REITs Executive Compensation Guide
Historically, REITs that had implemented compensation policies to fit within the performance-based exception under Section 162(m) were required to establish objectively determinable performance goals no more than 90 days into the performance period, and they could only make downward adjustments to compensation based on actual performance relative to the pre-determined performance goals. As a result of the elimination of the performance-based compensation exception under the TCJA, subject to restrictions on administrator discretion under applicable plan documents and public disclosures regarding the plans and the company’s administrative practices, REIT compensation committees generally (i) are no longer restricted from establishing performance goals more than 90 days into the performance period, (ii) can exercise discretion upward and downward and (iii) can grant awards without regard to individual award limits that are applicable only to awards intended to qualify for the performance-based compensation exception under Section 162(m). Additionally, the REIT generally will no longer need to seek stockholder re-approval of performance goals every five years. Nevertheless, before taking actions that would have been prohibited under the pre-TCJA rules applicable to performance-based compensation, potential reactions by stockholders and proxy advisors, such as ISS and Glass Lewis, should be considered, and plan documents and prior public disclosures describing plan provisions and administrative practices should be carefully analyzed to determine whether the actions are permitted.
SECTION 162(m) AND UPREITs
In REITs that utilize the UPREIT structure, often much of the compensation paid to executive officers relates to services the executive officer provides to the operating partnership, rather than the REIT. The IRS issued private letter rulings addressing this structure in four letter rulings issued between 2006 and 2008. In these rulings, the IRS concluded that Section 162(m) did not apply to an operating partnership with respect to compensation paid for services performed as an employee of the operating partnership, nor did it apply to the REIT with respect to its distributive share of income or loss from the operating partnership that includes the compensation expense to the extent that such compensation expense is attributable to services performed as employees of the operating partnership.

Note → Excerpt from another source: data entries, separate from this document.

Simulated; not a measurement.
{"material": "amorphous Ca₄₀Al₃₇Si₂₃ oxide", "nominal_atomic_percent": {"Al": 15.32, "Ca": 16.56, "O": 58.59, "Si": 9.52}, "how_its_cells_were_made": "The learned potential PET-MAD-S 1.6 cooled 6 melts of about 102 atoms (starting temperature 3600 to 3900 K) at 80 to 86 K/ps, with its pressure corrected to DFT's, to 45% of their starting temperature, and then to 300 K in a few ps. VASP, in r²SCAN+rVV10 without spin, then relaxed each glass's atoms and volume at 0 K. Springs kept the hot anions from pairing. So fast a quench leaves more disorder than a real glass has, and the composition may really crystallise or unmix.", "cell": "Number 6 of 6. One cell's values scatter about the glass's.", "atoms_in_the_cell": {"Al": 16, "Ca": 17, "O": 61, "Si": 10}, "structure": {"method": "A learned potential's quench, last relaxed in r²SCAN+rVV10 by our DFT code.", "cubic_cell_side_angstrom": 11.26, "positions_angstrom": {"Al": [[2.37, 0.68, 7.51], [0.46, 10.43, 6.67], [10.25, 10.7, 10.85], [4.64, 10.19, 0.38], [4.57, 6.86, 8.84], [9.17, 6.58, 10.69], [6.6, 5.91, 4.28], [7.39, 1.83, 7.65], [10.4, 0.95, 2.12], [4.34, 6.88, 6.06], [3.06, 7.9, 10.53], [8.41, 3.11, 2.49], [2.49, 8.54, 7.43], [3.86, 1.34, 2.33], [5.33, 1.37, 9.84], [8.86, 4.74, 8.36]], "Ca": [[2.01, 0.31, 11.07], [1.87, 8.1, 1.87], [6.84, 0.33, 2.56], [1.64, 5.28, 7.67], [7.36, 8.53, 3.83], [1.1, 1.19, 4.46], [8.54, 10.41, 8.55], [4.2, 10.29, 4.6], [10.16, 6.64, 3.07], [10.2, 7.69, 6.86], [4.27, 2.47, 5.73], [10.53, 1.91, 8.01], [4.99, 10.13, 8.08], [2.57, 4.33, 0.79], [5.71, 6.19, 0.86], [8.5, 10.77, 5.48], [8.5, 2.62, 10.72]], "O": [[8.12, 3.16, 8.51], [5.63, 6.86, 3.12], [4.35, 11.23, 10.23], [10.45, 7.17, 0.53], [10.25, 11.19, 3.56], [3.29, 1.19, 4.0], [7.84, 2.25, 3.92], [4.81, 4.19, 0.61], [2.05, 1.45, 9.08], [1.2, 7.44, 7.24], [6.22, 4.26, 4.56], [3.92, 8.58, 6.35], [2.64, 3.08, 7.22], [1.91, 10.18, 7.66], [11.19, 0.11, 0.88], [6.06, 9.31, 11.16], [7.75, 8.78, 6.91], [3.93, 0.45, 6.78], [10.23, 9.92, 7.25], [4.65, 11.03, 1.91], [0.76, 10.05, 4.97], [4.43, 2.66, 9.15], [9.56, 8.9, 4.65], [8.89, 1.67, 1.58], [6.29, 1.98, 11.19], [1.48, 7.22, 10.65], [3.15, 9.25, 0.35], [3.9, 5.99, 7.5], [8.74, 0.95, 7.07], [0.8, 0.92, 6.65], [6.1, 7.53, 8.42], [6.18, 6.83, 5.86], [10.18, 7.34, 9.36], [8.71, 9.78, 10.77], [3.73, 6.09, 4.66], [0.04, 8.71, 2.76], [2.14, 4.11, 9.64], [8.22, 6.18, 7.54], [3.51, 8.39, 8.89], [0.19, 2.24, 2.69], [0.96, 4.85, 2.6], [7.73, 7.36, 0.12], [10.44, 4.34, 7.42], [9.7, 4.22, 2.78], [9.82, 0.79, 9.81], [10.5, 5.99, 5.32], [2.8, 1.92, 1.1], [7.73, 9.5, 1.91], [7.27, 3.86, 1.4], [6.5, 0.69, 8.67], [8.63, 3.98, 5.7], [3.48, 8.45, 3.43], [3.38, 6.34, 1.9], [0.18, 9.46, 10.41], [6.48, 10.52, 4.47], [8.11, 6.44, 3.74], [6.51, 2.4, 6.25], [11.17, 3.5, 4.87], [5.39, 2.26, 2.4], [4.26, 6.62, 10.5], [9.0, 4.96, 10.11]], "Si": [[7.12, 7.33, 7.19], [2.86, 2.92, 8.85], [7.58, 8.99, 0.4], [5.84, 3.09, 1.08], [11.25, 7.86, 10.5], [11.22, 3.77, 3.18], [7.32, 3.21, 5.11], [3.97, 6.93, 3.28], [10.18, 4.51, 5.77], [10.79, 9.65, 3.93]]}}, "density": {"method": "The volume that VASP's r²SCAN+rVV10 gave after the learned potential's quench.", "known_error": "It was 4% from the measured density (root mean square) in 45 oxide glasses and dense films.", "g_per_cm3": 2.76}, "thermal_conductivity": {"method": "Calculated by the harmonic theory of Allen and Feldman, in r²SCAN+rVV10 without spin, by our plane-wave PAW DFT code. That relaxed the cell's atoms again at its volume, to 0.003 eV/Å, and found its force constants by perturbation theory, at 500 eV and Γ. They were interpolated to 4×4×4 wavevectors, with the long-ranged forces of the Born charges. A mode's diffusivity sums its couplings to the others by the heat flux, and we gave that sum's delta function a Gaussian's standard deviation of 1.2 meV, which is four spacings of the lower half of the modes. The modes have Bose–Einstein statistics, and the structure is frozen at every temperature. Anharmonicity, the long free paths of sound waves, any electrons' heat and a film's interfaces are left out.", "known_error": "It usually reads low, and it failed its check on films. For about 55 bulk oxide glasses at room temperature, it gave a median 0.8 of the measured value, and 0.65 to 1.1 for eight in ten. About a quarter of those were measured as diffusivities, which we multiplied by our own heat capacities. For 19 oxide and nitride films the median was 0.8 too, but that range was 0.5 to 1.6, and it predicted the changes between one laboratory's films no better than assuming none. In–Zn and In–Ga–Zn oxides read 0.45 to 0.75, and no oxide of Hf or Zr could be checked. Other temperatures are nearly unchecked, and the cold values can be much lower still, as Si₃N₄'s was at 100 K.", "cautions": ["Some of these results are doubtful; see the notes after them."], "at_300_k_w_per_m_k": 0.851, "along_x_y_and_z_at_300_k_w_per_m_k": [0.847, 0.844, 0.862], "by_temperature_w_per_m_k": {"100 K": 0.467, "150 K": 0.628, "200 K": 0.732, "250 K": 0.801, "300 K": 0.851, "400 K": 0.914, "500 K": 0.951, "600 K": 0.974}, "notes_on_the_results": {"cautions": ["In this cell, some interpolated modes away from Γ are imaginary, and are left out."]}}, "dielectric_response": {"method": "Perturbation theory in r²SCAN+rVV10 by our DFT code, on a shifted 2×2×2 mesh, with the ions' part from the harmonic modes at Γ. One soft mode can dominate that part in a cell.", "known_error": "These weren't themselves checked against measurements. In 356 oxide cells both constants were a median 2% above those of a method in VASP, whose static constant erred by about 25% against measured oxides. That one was 1.6 to 1.8 times too high for five of nine films with much La or Zr, and only 0.4 to 0.6 of the four highest measured constants, those of Nb₂O₅, SrTa₂O₆, LaLuO₃ and a bismuth borate.", "electronic_dielectric_constant": 2.67, "static_dielectric_constant": 9.87, "mean_born_charges_e": {"Al": 2.51, "Ca": 2.33, "O": -1.79, "Si": 2.94}}, "run_times": ["r²SCAN+rVV10 relaxation, perturbation theory with a field and Allen–Feldman sums in our DFT code (104 atoms): 491 s on 16 vCPUs (AMD EPYC)."]}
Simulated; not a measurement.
{"formula": "Mg3Ag2Al", "space_group": "Fd-3m", "property": "optical response and colour of a metal", "method": {"name": "r²SCAN", "program": "dft", "known_error": "In our tests on 21 metals, its reflectance near 633 nm missed the measured one by 4 percentage points in the median, but by 19 to 28 in copper, TiN and AuAl₂, and in an earlier test by 38 in VN."}, "notes": ["The spectrum is that of independent particles, without local fields or spin–orbit coupling. The free electrons' damping isn't calculated, but taken as 0.1 eV. The transitions between bands are smeared by 0.1 eV, and their lifetimes, which would smooth peaks and dips, are left out.", "A reflectance is a flat surface's at normal incidence, and the colour is that of its mirror reflection in daylight. They and ε are means over polarisations. The film is free-standing and has that mean ε, and the sunlight is AM1.5G. The sphere is far smaller than the wavelength, and a value for a range is a mean over photon energy. The dip is the lowest clear local minimum from 390 to 750 nm, and its place is only rough.", "r²SCAN puts the filled d bands of Ag too high, so any transitions from them begin too low, in a true metal by some tenths of an eV.", "The lowest plasmon is taken as the first energy at which ε₁ rises through zero with an ε₂ under 2, or under 5 if that zero is sharp. The strongest peak of energy loss can lie far higher. Over 8 eV ε₁ often grazes zero, so the plasmon can be many eV wide, and another zero could have counted. Its energy hasn't been tested against measurement."], "caution": "The crystal's structure or ground state is in some doubt; see the notes after the results.", "values": {"unscreened_plasma_energy_of_free_electrons_eV": 3.29, "lowest_plasmon_eV": 10.02, "interband_onset_eV": null, "reflectance_percent": {"450 nm": 74, "550 nm": 78, "633 nm": 79, "650 nm": 79}, "permittivity_at_633_nm": {"ε1": -28, "ε2": 25}, "dip_in_reflectance": {"wavelength_nm": 460, "reflectance_percent": 73}, "interband_ε2": {"0.5 eV": 93, "0.75 eV": 94, "1 eV": 79, "1.25 eV": 64, "1.5 eV": 53, "2 eV": 23, "3 eV": 8.7, "5 eV": 1.9}, "plasmonic_quality_−ε1/ε2_at_633_nm": 1.1, "colour_CIELAB": {"L*": 91, "a*": 0, "b*": 3, "C*": 3}, "sunlight_absorbed_by_an_opaque_piece_percent": 24, "daylight_through_a_10_nm_film_percent": 17, "absorption_of_a_small_sphere_in_water_um2_per_um3": {"400 to 700 nm": 9.8, "700 to 1350 nm": 2.3}, "mean_interband_ε2_from_800_to_2500_nm": 77}, "structure": {"origin_choice": 2, "cell": {"a": 12.212}, "sites": [["Mg", "48f", 0.4279, 0.125, 0.125], ["Ag", "32e", 0.2134, 0.2134, 0.2134], ["Al", "16c", 0, 0, 0]], "relaxed_in": "r²SCAN", "starting_structure": "a guess, made by putting other elements into another crystal's structure, and relaxing or resizing it with learned potentials"}, "ground_state": {"method": "r²SCAN", "program": "dft", "energy_above_hull_meV_per_atom": 0, "magnetic_order": "none"}, "notes_on_the_results": {"notes": ["The mean ε₁ first rises through zero at 0.36 eV, but with an ε₂ of 104 that is too damped to count as a plasmon. The lowest zero that is sharp, or has little loss, is the plasmon at 10.02 eV.", "The mean ε₂ of the transitions between bands is already over 1 at 0.3 eV, the lowest energy that is looked at, so no onset is given. A clear window, in which it stays under 1 just above the plasmon, is looked for only where the plasmon lies under 5 eV.", "The absorption of a small sphere of it in water has no strong, clear peak between 0.5 and 5 eV, but rises to 275 μm² per μm³ by 5 eV. The sphere's plasmon needs ε₁ near −3.5 and a small ε₂.", "The remaining notes are on the crystal's structure and ground state.", "Learned potentials relaxed some other structures of this formula and put them higher, and DFT didn't calculate them, so one may still be lower."]}, "run_times": {"this_property": ["r²SCAN single point with independent-particle optics (24 atoms, 5×5×5 k-mesh, 275 bands, k·p interpolation between the k-points): 81 s on 4 vCPUs (AMD EPYC)."]}}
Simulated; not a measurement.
{"formula": "Ca4IrIn", "space_group": "C2/c", "property": "relaxed structure and formation energy", "method": {"name": "r²SCAN", "program": "our DFT code", "known_error": "On alloys and other crystals with few anions or none in our tests, it missed measured formation enthalpies by 0.05 eV per atom and volumes by 1.5% on average. Its competing phases and elements may have used any of our builds. Put on one zero, their energies agreed within 0.13 meV per atom in nine of ten, but about one magnetic run in fifty ended in another state."}, "notes": ["A learned potential took the relaxation's first steps, and DFT finished it. No distortion of lower symmetry was looked for, except any that an order of spins or orbitals brings, so the crystal may be unstable against one.", "The values with spin–orbit coupling rest on a further run, with no atom moved. All the others leave it out. In our tests on six compounds, our DFT code and VASP differed by 0.01 eV per atom on average in the coupling's effect on the formation energy.", "The hull is built from a list of measured and predicted phases of these elements, in the same method. Most of those were relaxed by a learned potential and then loosely by DFT, which in a few left the potential's cell as it was.", "In our tests the cohesive energies of 22 transition metals missed by 0.4 eV per atom on average, and a compound carries its elements' errors in proportion.", "The states at the Fermi level are averaged over about 0.1 eV.", "A label such as Ca1 counts that element's sites, in the structure's order.", "The formation energy is relative to fcc Ca, fcc Ir and tetragonal In."], "caution": "Some of these results are doubtful; see the notes after them.", "structure": {"cell": {"a": 9.011, "b": 13.688, "c": 6.109, "beta": 110.07}, "sites": [["Ca", "8f", 0.1113, 0.1658, 0.0579], ["Ca", "8f", 0.216, 0.4286, 0.3597], ["Ir", "4e", 0, 0.0012, 0.25], ["In", "4e", 0, 0.633, 0.25]], "relaxed_in": "r²SCAN", "before_relaxation": {"source": "a calculated one from the Alexandria database", "space_group": "C2/c", "cell": {"a": 9.101, "b": 13.736, "c": 6.144, "beta": 110.73}, "sites": [["Ca", "8f", 0.1112, 0.1666, 0.0598], ["Ca", "8f", 0.218, 0.428, 0.355], ["Ir", "4e", 0, 0.0011, 0.25], ["In", "4e", 0, 0.6312, 0.25]]}}, "values": {"formation_energy_eV_per_atom": -0.431, "energy_above_hull_meV_per_atom": 0, "cohesive_energy_eV_per_atom": 3.41, "band_gap_eV": 0.0, "states_at_fermi_level_per_eV_per_atom": 0.39, "unenhanced_sommerfeld_coefficient_mJ_per_K2_per_mol_of_atoms": 0.93, "density_g_per_cm3": 4.39, "volume_Å3_per_atom": 29.49, "magnetic_order": "none", "formation_energy_with_spin_orbit_eV_per_atom": -0.42, "band_gap_with_spin_orbit_eV": 0.0, "states_at_fermi_level_with_spin_orbit_per_eV_per_atom": 0.4, "dimensions_of_bonding": 3, "is_polar": false, "nearest_neighbours_Å": {"Ca–Ir": 2.88, "Ca–In": 3.29}, "neighbours": {"Ca1": "2 Ir at 2.88 and 2.91 Å (64° apart), 2 In at 3.29 and 3.32 Å and 7 Ca at 3.56 to 3.65 Å", "Ca2": "2 Ir at 2.99 and 3.03 Å (61° apart), 3 In (1 at 3.34 and 2 at 3.66 Å) and 7 Ca at 3.56 to 3.66 Å", "Ir": "8 Ca at 2.88 to 3.03 Å and 2 Ir at 3.05 Å", "In": "10 Ca at 3.29 to 3.66 Å"}, "lowest_mixture_of_other_formulas": [{"formula": "Ca8In3", "space_group": "P-1", "share_of_atoms": 0.611, "formation_energy_eV_per_atom": -0.423, "structure_is_from": "the Materials Project"}, {"formula": "Ca5Ir2", "space_group": "C2/c", "share_of_atoms": 0.243, "formation_energy_eV_per_atom": -0.347, "structure_is_from": "Alexandria"}, {"formula": "CaIr2", "space_group": "P6_3/mmc", "share_of_atoms": 0.146, "formation_energy_eV_per_atom": -0.545, "structure_is_by_analogy": true}], "energy_above_that_mixture_meV_per_atom": -9}, "notes_on_the_results": {"notes": ["Another structure of this formula, one built by analogy with a form of Ca₄RhIn, in space group P-1, lies 5 meV per atom below the crystal, which counts as a tie, and has nearly the same volume.", "The relaxed crystal is itself among the listed phases, one from Alexandria.", "No moments survive from a start with parallel spins."]}, "run_times": {"relaxation_and_ground_state": ["The learned potential PET-MAD, first guess at the structure, which DFT may not use (12 atoms): 16 s on 4 vCPUs (AMD EPYC).", "Our DFT code, r²SCAN single point, 3 runs (12 atoms): from 14 s (96 k-points, light settings) to 51 s (288 k-points) on 4 vCPUs (Intel Xeon 6975P-C), summing to 99 s.", "Our DFT code, r²SCAN single point (12 atoms, 96 k-points, spin-polarised, light settings): 10 s on 16 vCPUs (AMD EPYC).", "Our DFT code, r²SCAN relaxation (12 atoms, 135 k-points, 5 steps): 18 s on 16 vCPUs (Intel Xeon).", "Our DFT code, r²SCAN single point with band energies (12 atoms, 160 k-points, bands at 188 k-points): 2.5 min on 4 vCPUs (Intel Xeon).", "Our DFT code, r²SCAN single point with density of states (12 atoms, 75 k-points, 600-point k-mesh for the density of states): 39 s on 4 vCPUs (Intel Xeon 6975P-C).", "Our DFT code, r²SCAN+SOC single point with density of states (12 atoms, 75 k-points, 600-point k-mesh for the density of states): 4 s on one H100 GPU.", "Together these used 28 vCPU-minutes and 4 s of an H100."]}}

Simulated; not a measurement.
{"formula": "CuIn3P2S2", "space_group": "P-4m2", "property": "Raman spectrum", "method": {"name": "harmonic modes at Γ, from force constants, Born charges and Raman tensors by perturbation theory in r²SCAN, with Placzek's formula for a powder's areas at 532 nm and 300 K, off resonance", "program": "The DFT code, with our own scripts for the modes, their symmetries and their areas", "known_error": "In our tests on 40 insulators, half of 110 measured Raman lines were met within 1.4%, and nine in ten within 7%."}, "notes": ["Strongest means of largest area. Widths aren't calculated, and a narrow line may stand taller.", "Only a few kinds of bond are examined in naming a mode's motion, so it may also stretch others.", "Polar modes are given at their transverse frequencies, with only the Raman area that is scattered within about 15 cm⁻¹ of those. Their longitudinal and oblique waves scatter at other frequencies, and are left out of the lines, the total and the shares.", "The remaining notes are on the crystal's structure and ground state.", "r²SCAN puts Cu's and Ag's filled d levels too high, so such a compound's gap is typically 0.6 to 1.1 eV too narrow, and can close."], "caution": "Some of these results are doubtful; see the notes after them.", "values": {"lines_allowed_by_symmetry": 14, "strongest_line_cm-1": null, "strongest_line_percent_of_area": null, "strongest_line_efficiency_1e-9_per_cm_per_sr": null, "total_efficiency_1e-9_per_cm_per_sr": null, "lines": [{"frequency_cm-1": 55, "symmetry": "E", "area_percent_of_strongest": null, "kinetic_energy_and_motion": "In 59%, Cu 24%"}, {"frequency_cm-1": 60, "symmetry": "E", "area_percent_of_strongest": null, "kinetic_energy_and_motion": "In 61%, Cu 23%"}, {"frequency_cm-1": 68, "symmetry": "E", "area_percent_of_strongest": null, "kinetic_energy_and_motion": "In 66%, Cu 22%"}, {"frequency_cm-1": 104, "symmetry": "B2", "area_percent_of_strongest": null, "kinetic_energy_and_motion": "Cu 79%, In 16%"}, {"frequency_cm-1": 115, "symmetry": "A1", "area_percent_of_strongest": null, "kinetic_energy_and_motion": "In 82%"}, {"frequency_cm-1": 157, "symmetry": "B2", "area_percent_of_strongest": null, "kinetic_energy_and_motion": "In 79%"}, {"frequency_cm-1": 215, "symmetry": "E", "area_percent_of_strongest": null, "kinetic_energy_and_motion": "S 78%, Cu 19%; stretches Cu–S"}, {"frequency_cm-1": 261, "symmetry": "B2", "area_percent_of_strongest": null, "kinetic_energy_and_motion": "S 73%, In 25%"}, {"frequency_cm-1": 286, "symmetry": "E", "area_percent_of_strongest": null, "kinetic_energy_and_motion": "S 72%, In 15%"}, {"frequency_cm-1": 305, "symmetry": "A1", "area_percent_of_strongest": null, "kinetic_energy_and_motion": "S 85%"}, {"frequency_cm-1": 313, "symmetry": "E", "area_percent_of_strongest": null, "kinetic_energy_and_motion": "P 75%, In 16%"}, {"frequency_cm-1": 319, "symmetry": "E", "area_percent_of_strongest": null, "kinetic_energy_and_motion": "P 81%"}, {"frequency_cm-1": 327, "symmetry": "B2", "area_percent_of_strongest": null, "kinetic_energy_and_motion": "P 81%, In 15%"}, {"frequency_cm-1": 342, "symmetry": "A1", "area_percent_of_strongest": null, "kinetic_energy_and_motion": "P 86%"}], "optical_modes_by_where_symmetry_allows_them": {"Raman": "3A1", "Raman and infrared": "4B2 + 7E"}, "mean_electronic_permittivity": null}, "structure": {"cell": {"a": 4.082, "c": 11.261}, "sites": [["Cu", "1a", 0, 0, 0], ["In", "1d", 0, 0, 0.5], ["In", "2f", 0.5, 0.5, 0.2325], ["P", "2g", 0, 0.5, 0.3658], ["S", "2g", 0, 0.5, 0.8981]], "relaxed_in": "r²SCAN", "starting_structure": "a calculated one, made by putting other elements into a structure from the Materials Project or the Crystallography Open Database and relaxing it with the learned potential PET-OMat"}, "ground_state": {"method": "r²SCAN", "program": "dft", "energy_above_hull_meV_per_atom": 15, "magnetic_order": "none"}, "notes_on_the_results": {"notes": ["In r²SCAN the crystal has almost no gap, so any laser would be in resonance.", "In r²SCAN the least direct gap is only 0.29 eV, under our limit of 0.3 eV, below which the response to a field may not be converged.", "In r²SCAN the least direct gap is only 0.29 eV, under our limit of 0.7 eV, below which a response of third order depends strongly on the gap, and may not be converged. So the lines' areas, the permittivity and any longitudinal frequency are unsettled, and nothing that rests on them counts as a value.", "By the unsettled areas, the line of largest area, at 305 cm⁻¹ and of symmetry A1, has an efficiency of 31773 × 10⁻⁹ per cm and steradian, and 42% of the area of all the transverse lines. Together, they have 75001 × 10⁻⁹ per cm and steradian.", "In the vibration at 305 cm⁻¹, with the largest move of an atom taken as 0.1 Å, the first-order changes of length include +0.05 Å for Cu–S (2.34 Å long), −0.07 Å for In–S (2.52 Å long) and −0.01 to +0.02 Å for In–P (2.53 to 2.54 Å long).", "For the three strongest lines by the unsettled areas, the sites with at least 15% of the kinetic energy are: S (85%) in the A1 line at 305 cm⁻¹; S (78%) and Cu (19%) in the E line at 215 cm⁻¹; In2 (82%) in the A1 line at 115 cm⁻¹. An element's sites are numbered in the structure's order.", "With a least direct gap of only 0.29 eV in r²SCAN, the Raman strengths are rough, and in our test a gap of 1.2 eV gave ZnO the wrong strongest line. They grow fast as a gap narrows, so any error in the gap shows in them, and a laser of 2.33 eV that is near the real gap, or above it, gives other strengths, by resonance.", "A separate calculation of its harmonic spectrum, by frozen waves, found no imaginary mode at its own wavevectors."]}, "run_times": {"this_property": ["r²SCAN DFPT Γ-point phonons with their ground state, 2 runs (8 atoms): 28 s (196 k-points) and 79 s (800 k-points) on 16 vCPUs (AMD EPYC).", "r²SCAN DFPT Γ-point phonons, permittivity and Born charges with their ground state (8 atoms, 196 k-points, 2,304-point k-mesh for the density and further k-points of its own for the field's response): 58 s on 16 vCPUs (AMD EPYC).", "r²SCAN DFPT Raman tensors and χ⁽²⁾ with their ground state (8 atoms, 72 k-points, 2,592-point k-mesh for the density and further k-points of its own for the field's response): 8.3 min on 16 vCPUs (AMD EPYC).", "Together these used 2.9 vCPU-hours."]}}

Consistent with these rulings, many REITs took the position that compensation expense for services performed for the operating partnership was not subject to the Section 162(m) deduction limit. However, following on the changes to 162(m) ushered in by the TCJA, regulations were issued reversing the position expressed in these private letter rulings, effectively making them obsolete. Specifically, the regulations modified the definition of compensation for purposes of Section 162 (m) to include an amount equal to a parent entity’s distributive share of the operating partnership’s deduction for compensation expense attributable to the compensation paid by the operating partnership after December 18, 2020, which was the date the final regulations were made publicly available. Consequently, unless a limited grandfathering rule for compensation paid pursuant to a written binding contract that was in effect on December 20, 2019 applies, the prior exception to 162(m) for compensation paid by the operating partnership is no longer available.